**PROBLEM TO WORK ON**
In the text below about the processor of an electronic device, where are the programs or modules stored that the at least one processor 12 runs or executes?

**TEXT**
In some embodiments, the at least one processor 12 is a control unit of the electronic device 1, and uses various interfaces and lines to connect various components of the entire electronic device 1, and executes various functions and processes data of the electronic device 1 by running or executing programs or modules stored in the storage device 11, and invoking data stored in the storage device 11. For example, when the at least one processor 12 executes the computer program stored in the storage device, it implements all or part of the blocks of the depth estimation method described in the embodiment of the present application; or implements all or part of the functions of the depth estimation device. The at least one processor 12 can be composed of an integrated circuit, for example, it can be composed of a single packaged integrated circuit, or it can be composed of multiple integrated circuits with the same function or different functions, including one or more central processing units (CPUs), microprocessors, digital processing chips, graphics processors, and a combination of various control chips.

**DATASET CONTENT**
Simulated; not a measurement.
{"property": "hyperfine couplings of a paramagnetic defect, as ESR and ENDOR would see them", "host": "β-Si₃N₄", "formula": "Si3N4", "defect": "C on a site of Si next to a vacancy of N", "symbol": "C_Si–v_N", "charge": -2, "spin_S": "1/2", "lies_on": "site 2 of N's 2 kinds (3 Si at a mean 1.74 Å in the crystal)", "method": "Every coupling is calculated by DFT, and not measured, in the plane-wave PAW program VASP 6.6.1 (a patched build), with the tensors as in Szász, Hornos, Marsman and Gali (Phys. Rev. B 88, 075202). Each is under its method's name: the screened hybrid HSE06; DD-PBE0, an unscreened hybrid with a share of 1/ε∞ = 0.248 of exact exchange (with ε∞ from r²SCAN in our DFT code); the meta-GGA r²SCAN; or the GGA PBEsol. With less exact exchange a trapped carrier tends to spread further. The cell has 168 sites, on r²SCAN's lattice from our DFT code, with the Γ point alone, a cutoff of 400 eV and the PAW files C, N and Si_GW. The starting structure and the spin came from an earlier search over sites, shapes and spins, in r²SCAN and HSE06 in our DFT code. HSE06 relaxed it at that spin, aiming at forces under 0.05 eV/Å. Each method was then made self-consistent at that one structure and spin, from HSE06's orbitals. The contact term includes VASP's perturbative term for the core's polarisation at C and N, which VASP finds with a GGA's potential in every method. It leaves out the frozen core's polarisation at Si. The calculation is scalar-relativistic, with no spin–orbit coupling, and so has no g shift and no orbital term. It has no vibrations either. Nuclear spins, moments and abundances are from EasySpin's table, after Stone (IAEA INDC(NDS)-0658 and 0650).", "lab_check": "For nuclei other than transition-metal guests' own, the method passed its check against 73 measured couplings of 45 centres: HSE06's median error in a coupling's size was 7%, with 65 within 30%. DD-PBE0's was 7%, r²SCAN's 10% and PBEsol's 19%. HSE06's median error in 16 measured quadrupole couplings' sizes was 7%, and 56 of 69 centres had the point group of their source's model. Signs weren't checked, and many of the measured values were read from abstracts or from others' tables. Another 10 measured centres have no finished calculation.", "known_error": "In tests in HSE06 on a few centres, the largest coupling of the atom with the most spin changed by up to 6% in a cell twice as large (5 centres, in SiC, AlN, Si₃N₄ and HfO₂), by up to 3% with a higher cutoff and finer grids (9 centres), and by under 1% when relaxed further (10). Weaker couplings changed by up to 11%, 6% and 24%. All of those were at the Γ point. In narrower gaps the spin reaches further, and the errors are larger: for Se⁺ in Si, in PBEsol, 512 sites on a mesh changed the nearest Si's coupling by about 20%, and a weaker one by over a factor of two. Each PAW file was tested on a few small radicals or free ions, against all-electron X2C in PySCF in the same functional, with the coupling's operator by our own code. Each isotope below has VASP's error in a for the worst test with s-like spin, and for the worst with pure p or d spin, whose a comes from polarisation alone, where there was such a test. Those errors are percentages of the all-electron HSE06 value, and a positive one lies on the side away from zero. With p or d spin, much of r²SCAN's and PBEsol's difference from HSE06 in a is this error in the core's treatment, so b and the atoms' spins compare the functionals more fairly. The field gradients weren't tested in that way. Searching 61 defects again, with three times the random moves, found a lower state at 7 of their 183 stable charges (4%).", "definitions": "Couplings are for H = S·A·I, with the state's whole spin S, and include the sign of the isotope's magnetic moment. The isotropic part a is the contact term. The axial part b is half of the dipolar principal value of largest size, so an axial tensor has a + 2b along its axis and a − b across it. At g = 2, 28.0 MHz splits a line by 1 mT. Vzz is the electric field gradient's principal value of largest size, and η is |Vxx − Vyy|/|Vzz|. In the methods other than HSE06, b and Vzz are from the principal values whose axes lie nearest to HSE06's. An atom's spin is the net spin, in electrons, of all the space that is nearer to it than to any other atom, so a vacancy's is shared among its neighbours. The parts by angular momentum are those within its PAW sphere, which misses much of a diffuse orbital and can take in some of a neighbour's. Places are in Å from the defect's middle. They and the axes are in the Cartesian frame of the primitive cell below. A small v is a vacancy.", "structure_in_HSE06": {"in_words": "One C lies 0.83 Å from a 4-fold site of Si, with 2 N at 1.45 to 1.47 Å and 1 Si at 1.97 Å. A 3-fold site of N is empty, 1.75 Å from the C.", "atoms_as_element_x_y_z_spin": ["C 0.02 -0.76 0.43 0.70", "Si 0.00 -0.12 -1.44 0.02", "N 1.26 -1.29 0.96 0.04", "N -1.26 -1.27 0.95 0.06", "Si -0.19 2.31 -0.52 0.01"]}, "spin_on_all_atoms_by_element": {"HSE06": {"C": 0.7, "N": 0.19, "Si": 0.12}, "DD-PBE0": {"C": 0.7, "N": 0.19, "Si": 0.11}, "r²SCAN": {"C": 0.7, "N": 0.18, "Si": 0.12}, "PBEsol": {"C": 0.62, "N": 0.23, "Si": 0.15}}, "isotopes": {"¹³C": {"I": "1/2", "γ/2π_MHz/T": 10.708, "natural_abundance_percent": 1.07, "tests_on_radicals": {"with s-like spin": {"all_electron_a_in_HSE06_MHz": 288, "VASP's_error_percent": {"HSE06": 1, "r²SCAN": 9, "PBEsol": 5}}, "with pure p spin": {"all_electron_a_in_HSE06_MHz": 83.2, "VASP's_error_percent": {"HSE06": 5, "r²SCAN": 40, "PBEsol": 19}}, "VASP's_error_in_b_in_HSE06_percent": 3}}, "²⁹Si": {"I": "1/2", "γ/2π_MHz/T": -8.465, "natural_abundance_percent": 4.6832, "tests_on_radicals": {"with s-like spin": {"all_electron_a_in_HSE06_MHz": -416, "VASP's_error_percent": {"HSE06": 1, "r²SCAN": -5, "PBEsol": 2}}, "with pure p spin": {"all_electron_a_in_HSE06_MHz": -145, "VASP's_error_percent": {"HSE06": 3, "r²SCAN": -15, "PBEsol": 8}}, "VASP's_error_in_b_in_HSE06_percent": -1}}, "¹⁴N": {"I": "1", "γ/2π_MHz/T": 3.078, "Q_barn": 0.02044, "natural_abundance_percent": 99.632, "tests_on_radicals": {"with s-like spin": {"all_electron_a_in_HSE06_MHz": 127, "VASP's_error_percent": {"HSE06": 2, "r²SCAN": 13, "PBEsol": 5}}, "with pure p spin": {"all_electron_a_in_HSE06_MHz": 26.2, "VASP's_error_percent": {"HSE06": 6, "r²SCAN": 67, "PBEsol": 22}}, "VASP's_error_in_b_in_HSE06_percent": 3}}}, "about_the_shells": "No symmetry was imposed on the runs. The approximate point group has those of the crystal's operations that keep the nearby atoms within 0.07 Å (0.2 Å in a flexible network, if its bonds match), and the main spins and their couplings within 15%, in HSE06 or on a mesh if one was run. Spins and tensors are averaged over it, since the supercell and its k-point often have less symmetry than the defect. Where they split like nuclei by more than that, the group found is too low. A shell is the nuclei of one element that lie about as far from the defect's middle and whose principal values match within about 5% of the largest, by symmetry or by chance. Its values are their mean, and its place, neighbours and axis are those of one of them. Only the defect's own atoms, those with the most spin and the most strongly coupled are given, and none that lies nearly as close to the defect's image in the next cell. The values are for one frozen structure, whose spin can be gathered on fewer atoms than ESR finds. A real centre that hops or tunnels between like distortions shows their average, and one on another of the host's sites may differ.", "approximate_point_group": "C1", "shells": [{"nucleus": "¹³C", "count": 1, "role": "the defect's own and the one with the most spin in HSE06", "place_Å": "0.02 -0.76 0.43", "neighbours": "2 N at 1.45 to 1.47 Å and 1 Si at 1.97 Å", "spin_on_each_atom": {"HSE06": 0.696, "DD-PBE0": 0.696, "r²SCAN": 0.698, "PBEsol": 0.618}, "spin_in_its_sphere_in_HSE06": {"s": 0.04, "p": 0.388}, "isotropic_a_MHz": {"HSE06": 200, "DD-PBE0": 200, "r²SCAN": 260, "PBEsol": 158}, "core's_part_of_a_in_HSE06_MHz": -84.3, "axial_b_MHz": {"HSE06": 73.5, "DD-PBE0": 73.6, "r²SCAN": 76.6, "PBEsol": 64.7}, "principal_values_in_HSE06_MHz": [347, 127, 126], "axis_of_b_in_HSE06": "0.02 0.87 0.49"}, {"nucleus": "²⁹Si", "count": 1, "place_Å": "1.16 -3.01 1.02", "from_the_nearest_atom_with_the_most_spin_Å": 2.59, "neighbours": "4 N at 1.72 to 1.73 Å", "spin_on_each_atom": {"HSE06": 0.02, "DD-PBE0": 0.02, "r²SCAN": 0.021, "PBEsol": 0.022}, "spin_in_its_sphere_in_HSE06": {"s": 0.006, "p": 0.009, "d": 0.002}, "isotropic_a_MHz": {"HSE06": -58.8, "DD-PBE0": -58.8, "r²SCAN": -62.0, "PBEsol": -61.2}, "axial_b_MHz": {"HSE06": -3.64, "DD-PBE0": -3.65, "r²SCAN": -3.69, "PBEsol": -3.57}, "principal_values_in_HSE06_MHz": [-66.0, -55.2, -55.0], "axis_of_b_in_HSE06": "0.34 0.89 -0.29"}, {"nucleus": "²⁹Si", "count": 1, "place_Å": "0.00 -0.12 -1.44", "from_the_nearest_atom_with_the_most_spin_Å": 1.97, "neighbours": "3 N at 1.80 to 2.03 Å and 1 C at 1.97 Å", "spin_on_each_atom": {"HSE06": 0.019, "DD-PBE0": 0.019, "r²SCAN": 0.018, "PBEsol": 0.026}, "spin_in_its_sphere_in_HSE06": {"s": 0.003, "p": -0.005, "d": 0.005}, "isotropic_a_MHz": {"HSE06": -29.0, "DD-PBE0": -29.0, "r²SCAN": -32.0, "PBEsol": -41.4}, "axial_b_MHz": {"HSE06": 1.75, "DD-PBE0": 1.75, "r²SCAN": 2.28, "PBEsol": 1.27}, "principal_values_in_HSE06_MHz": [-32.1, -29.3, -25.5]}, {"nucleus": "²⁹Si", "count": 1, "place_Å": "-2.09 -1.66 2.45", "from_the_nearest_atom_with_the_most_spin_Å": 3.05, "neighbours": "4 N at 1.72 to 1.77 Å", "spin_on_each_atom": {"HSE06": 0.02, "DD-PBE0": 0.02, "r²SCAN": 0.021, "PBEsol": 0.024}, "spin_in_its_sphere_in_HSE06": {"s": 0.003, "p": 0.006, "d": 0.004}, "isotropic_a_MHz": {"HSE06": -24.3, "DD-PBE0": -24.2, "r²SCAN": -28.1, "PBEsol": -29.6}, "axial_b_MHz": {"HSE06": -2.62, "DD-PBE0": -2.62, "r²SCAN": -2.83, "PBEsol": -2.83}, "principal_values_in_HSE06_MHz": [-29.5, -21.8, -21.5], "axis_of_b_in_HSE06": "0.33 0.83 -0.44"}, {"nucleus": "²⁹Si", "count": 1, "place_Å": "2.85 -0.57 1.01", "from_the_nearest_atom_with_the_most_spin_Å": 2.9, "neighbours": "4 N at 1.73 to 1.76 Å", "spin_on_each_atom": {"HSE06": 0.016, "DD-PBE0": 0.016, "r²SCAN": 0.017, "PBEsol": 0.019}, "spin_in_its_sphere_in_HSE06": {"s": 0.002, "p": 0.005, "d": 0.003}, "isotropic_a_MHz": {"HSE06": -22.8, "DD-PBE0": -22.9, "r²SCAN": -24.6, "PBEsol": -26.2}, "axial_b_MHz": {"HSE06": -2.27, "DD-PBE0": -2.27, "r²SCAN": -2.39, "PBEsol": -2.44}, "principal_values_in_HSE06_MHz": [-27.3, -20.9, -20.2], "axis_of_b_in_HSE06": "0.88 -0.07 -0.47"}, {"nucleus": "¹⁴N", "count": 1, "place_Å": "0.10 0.83 2.61", "from_the_nearest_atom_with_the_most_spin_Å": 2.71, "neighbours": "2 Si at 1.62 Å", "spin_on_each_atom": {"HSE06": 0.023, "DD-PBE0": 0.023, "r²SCAN": 0.024, "PBEsol": 0.028}, "spin_in_its_sphere_in_HSE06": {"s": 0.003, "p": 0.01}, "isotropic_a_MHz": {"HSE06": 8.66, "DD-PBE0": 8.68, "r²SCAN": 9.86, "PBEsol": 8.58}, "core's_part_of_a_in_HSE06_MHz": -0.58, "axial_b_MHz": {"HSE06": 0.96, "DD-PBE0": 0.96, "r²SCAN": 1.02, "PBEsol": 1.06}, "principal_values_in_HSE06_MHz": [10.6, 7.72, 7.68], "axis_of_b_in_HSE06": "-0.05 0.42 0.91", "quadrupole_coupling_eQVzz/h_MHz": {"HSE06": 0.95, "DD-PBE0": 0.96, "r²SCAN": 0.89, "PBEsol": 0.81}, "η_in_HSE06": 0.12}, {"nucleus": "¹⁴N", "count": 1, "place_Å": "-1.26 -1.27 0.95", "from_the_nearest_atom_with_the_most_spin_Å": 1.47, "neighbours": "1 C at 1.47 Å and 2 Si at 1.74 to 1.76 Å", "spin_on_each_atom": {"HSE06": 0.058, "DD-PBE0": 0.058, "r²SCAN": 0.054, "PBEsol": 0.065}, "spin_in_its_sphere_in_HSE06": {"s": -0.001, "p": 0.02}, "isotropic_a_MHz": {"HSE06": -3.28, "DD-PBE0": -3.39, "r²SCAN": 0.45, "PBEsol": -3.83}, "core's_part_of_a_in_HSE06_MHz": -2.04, "axial_b_MHz": {"HSE06": 2.89, "DD-PBE0": 2.89, "r²SCAN": 2.7, "PBEsol": 2.91}, "principal_values_in_HSE06_MHz": [-6.54, -5.8, 2.5], "axis_of_b_in_HSE06": "-0.17 0.97 0.20", "quadrupole_coupling_eQVzz/h_MHz": {"HSE06": -3.17, "DD-PBE0": -3.18, "r²SCAN": -3.15, "PBEsol": -2.88}, "η_in_HSE06": 0.77}, {"nucleus": "¹⁴N", "count": 1, "place_Å": "1.26 -1.29 0.96", "from_the_nearest_atom_with_the_most_spin_Å": 1.45, "neighbours": "1 C at 1.45 Å and 2 Si at 1.72 to 1.75 Å", "spin_on_each_atom": {"HSE06": 0.035, "DD-PBE0": 0.035, "r²SCAN": 0.033, "PBEsol": 0.041}, "spin_in_its_sphere_in_HSE06": {"p": 0.003}, "isotropic_a_MHz": {"HSE06": 0.68, "DD-PBE0": 0.59, "r²SCAN": 3.76, "PBEsol": 1.28}, "core's_part_of_a_in_HSE06_MHz": -0.4, "axial_b_MHz": {"HSE06": 1.44, "DD-PBE0": 1.44, "r²SCAN": 1.33, "PBEsol": 1.49}, "principal_values_in_HSE06_MHz": [3.56, -1.07, -0.44], "axis_of_b_in_HSE06": "-0.25 0.82 0.52", "quadrupole_coupling_eQVzz/h_MHz": {"HSE06": -3.45, "DD-PBE0": -3.46, "r²SCAN": -3.45, "PBEsol": -3.18}, "η_in_HSE06": 0.68}], "agreement_between_methods": {"about": "Each is against HSE06. The overlap is 1 − Σ|s − s′|/Σ(|s| + |s′|) over all atoms, and is 1 where their spins are the same. The counts and the mean are over the shells above that have a principal value of 5 MHz or more in HSE06, and the mean is of the changes' sizes. DD-PBE0 has nearly HSE06's share of exact exchange in this host, so their agreement is little test.", "DD-PBE0": {"overlap_of_the_atoms'_spins": 1.0, "shells_with_the_same_sign_of_a": "7 of 7", "same_strongest_shell": true, "mean_change_in_the_largest_principal_value_percent": 0}, "r²SCAN": {"overlap_of_the_atoms'_spins": 0.99, "shells_with_the_same_sign_of_a": "6 of 7", "same_strongest_shell": true, "mean_change_in_the_largest_principal_value_percent": 12}, "PBEsol": {"overlap_of_the_atoms'_spins": 0.92, "shells_with_the_same_sign_of_a": "7 of 7", "same_strongest_shell": true, "mean_change_in_the_largest_principal_value_percent": 14}}, "host_crystal": {"space_group": "P6_3/m", "primitive_cell_Å": ["0.0000 0.0000 -2.9061", "3.8027 -6.5865 0.0000", "-7.6055 0.0000 0.0000"], "supercell_matrix": [[0, 2, 1], [0, 1, -1], [-4, -1, 0]], "nearest_image_Å": 13.2}, "run_times": ["a rough start in PBEsol or PBEsol+U, an HSE06 relaxation, and the couplings in HSE06 and then in the three other methods, in VASP (167 atoms): 2,834 s on 16 vCPUs (AMD EPYC)."]}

**ANSWER FOR THIS EXERCISE**
They are stored in the storage device 11.